13. The posture estimation information improvement apparatus of claim 11, wherein:

the first posture estimation information includes posture estimation information of the user of the first user apparatus generated based on at least an image obtained through a first sensor of the first user apparatus;

the second posture estimation information includes posture estimation information of the user of the first user apparatus generated based on an image obtained through a second sensor of the second user apparatus; and

the improvement unit is configured to generate the third posture estimation information by improving the first posture estimation information based on the second posture estimation information.

14. The posture estimation information improvement apparatus of claim 13, wherein:

the first posture estimation information includes posture estimation information of the user of the first user apparatus generated based on images obtained through both the first sensor and a second sensor of the first user apparatus;

the first sensor of the first user apparatus is attached to the user of the first user apparatus and captures at least a part of the user of the first user apparatus;

the second sensor of the first user apparatus captures in the direction of the line of sight of the user of the first user apparatus; and

the second sensor of the second user apparatus captures in the direction of the line of sight of the user of the second user apparatus.

15. A posture estimation method comprising:

estimating a user's posture based on a first image obtained through a first sensor attached to the user, the first image comprising an image of at least a portion of the user, and generating first information representing the estimated posture; and

generating second information by improving the first information based on a second image obtained through a second sensor having a different shooting direction from the first sensor.

16. The posture estimation method of claim 15, wherein the generating the second information comprises generating the second information based on a change amount of the second image.

17. The posture estimation method of claim 15, wherein the generating the second information comprises generating the second information based on a change amount of the first image and a change amount of the second image.

18. The posture estimation method of claim 15, further comprising:

transmitting the second information to another apparatus that receives posture estimation information about the user from at least one other posture estimation apparatus and generates third information comprising posture estimation information about the user generated by improving the second information based on the posture estimation information received from the at least one other posture estimation apparatus;

receiving the third information from the another apparatus; and

determining the user's posture based on the received third information.

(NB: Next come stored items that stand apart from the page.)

Computed values

r²SCAN predicts that Sc₂Re [No. 6] has a formation energy of -0.14 eV/atom. r²SCAN+rVV10 gives FeCrTe₅ [No. 14] a volume of 26.5 Å³/atom. r²SCAN gives Sr₂YBiSe₅ [No. 8] a density of 5.09 g/cm³, an energy above competing phases of 30 meV/atom and a cohesive energy of 4.28 eV/atom. r²SCAN predicts that MnFe₇B₄ [No. 38] has a density of 7.31 g/cm³, an energy above competing phases of 17 meV/atom, a cohesive energy of 5.30 eV/atom and a states at Fermi level of 0.44 per eV per atom. r²SCAN predicts that the monocalcium silicate (130) surface [No. 74] has a surface energy of 1.01 J/m2. r²SCAN gives MoCrB₄ [No. 160] a density of 6.27 g/cm³, an energy above competing phases of 16 meV/atom, a cohesive energy of 6.03 eV/atom and a states at Fermi level of 0.35 per eV per atom. r²SCAN gives HfCoP [No. 62] a density of 11.10 g/cm³, an energy above competing phases of -91 meV/atom, a cohesive energy of 5.92 eV/atom and a states at Fermi level of 0.10 per eV per atom. r²SCAN gives La3Co2TlSn6 [Cmmm] (remark: the magnetic order is undecided) a magnetic moment of 0.14 μB/atom. r²SCAN+U predicts that NaMn2ScO4 [R-3m] has a bulk modulus of 111 GPa. r²SCAN predicts that TaRh3Si [P2/m] has a formation energy of -0.69 eV/atom. r²SCAN predicts that CuInSnGeAs₄ [No. 82] has a formation energy of -0.16 eV/atom. r²SCAN gives Ag₂MgSiS₄ [No. 121] a magnetic moment of 0.00 μB/atom. r²SCAN+U predicts that CaFeRuO₄ [No. 14] (remark: the magnetic order is undecided) has a largest atomic moment of 3.93 μB and a lead of parallel spins over the best other order of -18 meV per magnetic atom. r²SCAN predicts that Hf₈N₅ [No. 115] has a magnetic moment of 0.00 μB/atom. PBEsol gives Co₄Pd₆Pt₄Zn [No. 139] a formation energy of -0.11 eV/atom. r²SCAN gives MgMnIr [No. 129] a largest atomic moment of 3.78 μB, a magnetisation of 0.00 T, a size of the spin polarisation at Fermi level of 0.00 % and a lead of parallel spins over the best other order of -224 meV per magnetic atom. r²SCAN gives HgSnAs2 [I-42d] a formation energy of -0.05 eV/atom. vdW-DF3-opt2 gives LiSr₂BiTe [No. 129] a formation energy of -1.23 eV/atom. r²SCAN gives Mn₄Fe₅ [No. 139] a largest atomic moment of 3.44 μB, a magnetisation of 0.26 T, a size of the spin polarisation at Fermi level of 9 % and a lead of parallel spins over the best other order of -120 meV per magnetic atom. r²SCAN+rVV10 predicts that Co₂IrBi [No. 147] has a calculated band gap of 0.00 eV. r²SCAN+rVV10 gives PtIn₂Se₅ [No. 2] a volume of 24.6 Å³/atom. HSE06 predicts that AlF3 [R3m] has a calculated least direct gap of 8.52 eV. In experiments on AlF3 (R-3c), the band gap is 11.0 eV (approximate value). r²SCANh predicts that Ag₂(BF₄)F₂ [No. 6] has a calculated band gap of 1.00 eV. r²SCAN gives Ca2AlOsO6 [P21/c] a formation energy of -2.63 eV/atom.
Computed values

According to HSE06, Au3GaY4 (Cm, no. 8) has a formation enthalpy of -0.9 eV/atom.
According to PBEsol, Co4Al5Si (C2/m) has a lowest optical phonon frequency at Γ (imaginary shown as negative) of 115.3 cm⁻¹.
At the PBEsol level, a Ca-on-Ta substitution (7-fold site) in Ta3B4 (Immm, no. 71) (1-in-15 replacement) shows a mean density of states in a window of roughly ±0.4 eV centred on EF of 0.226 states/eV per atom.
According to PBEsol, PbSnRu2O6 (R3) (remark: doubtful: it relaxed to a cell whose proportions differ from the given one's by over 8%) has a mean density of states in a window of roughly ±0.4 eV centred on EF of 0.684 states/eV per atom, a spin polarization around the Fermi energy of -4.50 % and a highest spin magnetic moment among all atomic sites of 0.115 Bohr magnetons.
r2SCAN+rVV10 predicts that monoclinic KSnFI2 in P2_1/m (remark: doubtful) has a mean electron mass of 0.79 m_e.

r2SCAN-L gives monoclinic InRhF6 in C2/m (remark: doubtful) a mean electron mass of 2.07 m_e.

TASK predicts that a sheet of rhombohedral PbAt2 in R-3m (3 monolayers) has a mean electron mass of 0.24 m_e.

r²SCAN predicts that BaAs2Te2Se6 in P-1 has a mean electron mass of 0.69 m_e.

When B4 Ce1 Ir2 Os2 [P4̄] is calculated with PBE, the magnetization M is 0.03 μB per atom.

Simulation summary

When ZnMgCa (P2<sub>1</sub>/c, no. 14) is calculated with r2SCAN meta-GGA, the density of states at the Fermi level is 0.59 per eV per atom.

Calculated properties

Experiment gives KTaO3 (Pm-3m) a bulk modulus of 230 GPa. perovskite KTaO3 was studied in LDA, where its compression modulus equals 218 GPa.
body-centered orthorhombic BeH2 was studied in revTPSS, where its compression modulus equals 23 GPa.
In experiments on GdAlO3 (Pnma), the bulk modulus is 203 GPa (perovskite, isotropic aggregate). GdAlO3 perovskite [Pnma] was studied in rVV10, where its compression modulus equals 185 GPa.
As measured, InNbO4 (P2/c) has a bulk modulus of 179 GPa (wolframite). InNbO4 [P2/c] was studied in rVV10, where its compression modulus equals 161 GPa.
As measured, Na2S (Fm-3m) has a bulk modulus of 49.4 GPa (antifluorite, isothermal, literature value used as model input). Within PET-OMat, Reuss's bound at 300 K, on a structure that the potential relaxed and DFT didn't, antifluorite Na2S [Fm-3m] is found to have a compression modulus of 23 GPa.
When Y3Fe5O12 (Ia-3d) is measured, the bulk modulus is 163.1 GPa (garnet, single crystal, 298 K, from single-crystal stiffnesses). Within r²SCAN0, Y3Fe5O12 [Ia-3d] is found to have a compression modulus of 176 GPa.
As measured, NaCl (Fm-3m) has a bulk modulus of 25 GPa (cubic, polycrystal, 293 K). Within PET-OMAD, Reuss's bound at 300 K, on a structure that the potential relaxed and DFT didn't, rock-salt NaCl [Fm-3m] is found to have a compression modulus of 23 GPa.
Experiment gives ZnWO4 (P2/c) a bulk modulus of 145 GPa (wolframite). wolframite-type ZnWO4 was studied in r²SCAN+D4, where its compression modulus equals 166 GPa.
When Cr2AlC (P63/mmc) is measured, the bulk modulus is 138 GPa (sound velocities). Within BEEF-vdW, Cr2AlC MAX phase [P63/mmc] is found to have a compression modulus of 172 GPa.
Within vdW-DF3-opt2, K2Hg(CN)4 [Fd-3m] is found to have a compression modulus of 18 GPa.
In the lab, CeRhAs (Pnma) shows a bulk modulus of 70 GPa (250 K, synchrotron powder XRD in a diamond anvil cell to 2.5 GPa). Within r²SCAN+D4, orthorhombic CeRhAs [Pnma] is found to have a compression modulus of 107 GPa.
Within BLYP, Reuss's bound, as under hydrostatic pressure, orthorhombic CuSe3Br [Pmna] (remark: it relaxed far from the starting structure) is found to have a compression modulus of 10 GPa.
Experiment gives ZnGeP2 (I-42d) a bulk modulus of 79 GPa (energy-dispersive x-ray diffraction in a diamond anvil cell). Within r²SCAN+rVV10, under hydrostatic pressure, chalcopyrite ZnGeP2 [I-42d] is found to have a compression modulus of 87 GPa.
When BaFeSi4O10 (P4/ncc) is measured, the bulk modulus is 62 GPa (gillespite I (tetragonal), single crystal, isothermal, static compression). Within HSE06, Reuss's bound, as under hydrostatic pressure, gillespite (BaFeSi4O10) is found to have a compression modulus of 82 GPa.
When YbP (Fm-3m) is measured, the bulk modulus is 104 GPa (295 K, synchrotron powder X-ray diffraction under pressure). YbP [Fm-3m] was studied in AM05, where its compression modulus equals 73 GPa.
In experiments on Yb2Ti2O7 (Fd-3m), the bulk modulus is 219 GPa (high-pressure X-ray diffraction). Within HSEsol, Yb2Ti2O7 [Fd-3m] is found to have a compression modulus of 222 GPa.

19. The posture estimation method of claim 15, further comprising:

estimating a posture of a user of another posture estimation apparatus and generating posture estimation information representing the estimated posture based on an image obtained through the second sensor when the image includes an image of the user of the another posture estimation apparatus; and

transmitting the generated posture estimation information to another apparatus that improves posture estimation information about the user of the another posture estimation apparatus received from the another posture estimation apparatus based on the generated posture estimation information.

20. The posture estimation method of claim 15, wherein:

the first sensor is mounted on the user's upper body and is configured to substantially shoot in the direction of the user's lower body; and

the shooting direction of the second sensor is configured to substantially be aligned with the user's line of sight.